No other sport routinely expels its players from the game. A shortstop who boots a few grounders isn't sent to the showers by the ump. A nose tackle who keeps jumping offside isn't tossed by a zebra. A good (non-goon) hockey player occasionally is sent to the penalty box for two minutes, but that doesn't prevent him from going full-bore every second he's on the ice. The team is penalized for the miscues of the player, but the player will have every opportunity to redeem himself down the stretch.
But hardly a basketball game goes by without a key player—usually a center or power forward—putting in critical, foul-induced pine time. In last year's NBA championship series, Indiana's Smits had trouble most games lasting 20 minutes. In this year's finals, individual foul trouble nearly converted convincing wins (the first for Philly, the second for L.A.) into bitter defeats. It played a role in the third game as well.
It's absurd to have one game after another drastically altered by arbitrary whistles. Games should shift because Ray Allen goes on a tear, Eric Snow puts the clamps on Sam Cassell, or Tyronn Lue hounds Allen Iverson all over the court, not because of how tight the refs decide to call the game.
Still, although the refs blow the whistles, it is not their fault when foul trouble forces a key player to the bench. The refs get most of the calls right, some of them wrong, and on others it's impossible to say. That's basketball. But the foul-out rule greatly magnifies the refs' impact. One or two less whistles on Mutombo in Game 1 and the Sixers win by 20. One or two more whistles and the Lakers win by 20. A different set of equally competent refs could have produced either outcome.
The intent of the foul-out rule—to discourage and punish overly aggressive play—remains valid. But there are ways to achieve that goal without expelling players from the game.

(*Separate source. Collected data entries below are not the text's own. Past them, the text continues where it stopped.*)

Neural-network predictions for known or invented materials.

SrPd₃Bi₂ [Cmcm, no. 63]; ML-r²SCAN; reflectance (633 nm): 55.6 %
YPtSi₃ [Cmmm, no. 65]; ML-r²SCAN; reflectance (633 nm): 47.9 %
La₂MgPd₂ [P4/mbm, no. 127]; ML-r²SCAN; reflectance (633 nm): 55.1 %
Y₃Mn₅Bi₂Te₉Se₅ [P2/m, no. 10]; ML-r²SCAN; reflectance (633 nm): 36.3 %
Hf₂Pt₉Au [P4/mmm, no. 123]; ML-r²SCAN; reflectance (633 nm): 58.7 %
SrRh2GaGe [P4/nmm]; ML-r²SCAN; reflectance (633 nm): 58.1 %
GaPd₅Ag₄ [P4/mmm, no. 123]; ML-r²SCAN; reflectance (633 nm): 62.0 %
YRuCoB₂ [I4̄m2, no. 119]; ML-r²SCAN; reflectance (633 nm): 45.4 %
ErRh2B2 [I4/mmm]; ML-r²SCAN; reflectance (633 nm): 52.0 %
TaMn₆B₉Te₇Mo [Cmcm, no. 63]; ML-r²SCAN; reflectance (633 nm): 43.9 %
In6Sb2As [P-62m]; ML-r²SCAN; reflectance (633 nm): 73.2 %
YAl₁₂GaPt₂ [P4/mmm, no. 123]; ML-r²SCAN; reflectance (633 nm): 66.7 %
YIn6Bi2 [P4/mmm]; ML-r2SCAN+rVV10; reflectance (633 nm): 75.5 %
Ba₃GaSb [C2/m, no. 12]; ML-r2SCAN+rVV10; reflectance (633 nm): 37.5 %
VTl3 [Pm-3m]; ML-r²SCAN; reflectance (633 nm): 64.1 %
Ti13Rh3 [Amm2]; ML-r²SCAN; reflectance (633 nm): 59.2 %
Estimates, from a fitted model

Columns: ML-estimated characteristic Debye temperature [kelvin]; ML-estimated linear thermal expansion coefficient [10⁻⁶/K]; ML-estimated formation enthalpy per atom [eV atom⁻¹]; ML-estimated thermal conductivity [W/m·K]
Ti0.867Ni1.463Ga0.15Sb0.85 330, 13.3, -0.54, 7.4
MgAsSe5 190, 16.7, -0.44, 1.12
YbZn2Bi2 160, 15.4, -0.41, 1.92
Co3Pd 400, 13.8, -0.03, 91
Rb2MoN5O 220, 29.7, -0.48, 1.70
V0.74Mo0.26 360, 8.0, -0.08, 39.6
HoNiGe 310, 12.7, -0.85, 14.2
MgGaNi2 350, 16.3, -0.37, 68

The ABA 2000, an eight-team basketball league that just finished its first season, employs a "shirted player" rule: After a player's fifth foul, each additional foul by that player gives the other team two shots and the ball. A proposed "4-Ball" league (each team would have four players) plans to borrow hockey's power play: After the third team foul each quarter, the fouler has to leave the court for one possession. He can return (without stopping play) once his team recovers the ball.
There are other possibilities. My suggestions: Abolish the foul-out rule while simultaneously instituting college basketball's two-shots-and-the-ball penalty for intentional fouling. Or give each coach four foul-out exemptions, to be used to keep one or more players on the court after the sixth foul. The coach could use them all for one player, who would have to commit 10 fouls to be expelled, or for four different players to give each of them an additional foul before expulsion, or any variation the coach chooses. He wouldn't decide in advance. Instead, game circumstances would dictate the strategy.
Or the league could adopt the following changes, which would reduce the number of overall fouls and the likelihood a good, clean player would accumulate six: A moving pick of a non-brutal nature becomes a violation, like traveling, instead of a personal foul. Ditto for offensive fouls, which would prevent unscrupulous defenders from flopping a foe to the pines.
The NBA could experiment with these or other rules in summer and minor leagues, keeping in mind the ultimate goal: a clean, free-flowing game where the outcome is determined not by a few capricious calls or pratfalls, but by the competitors.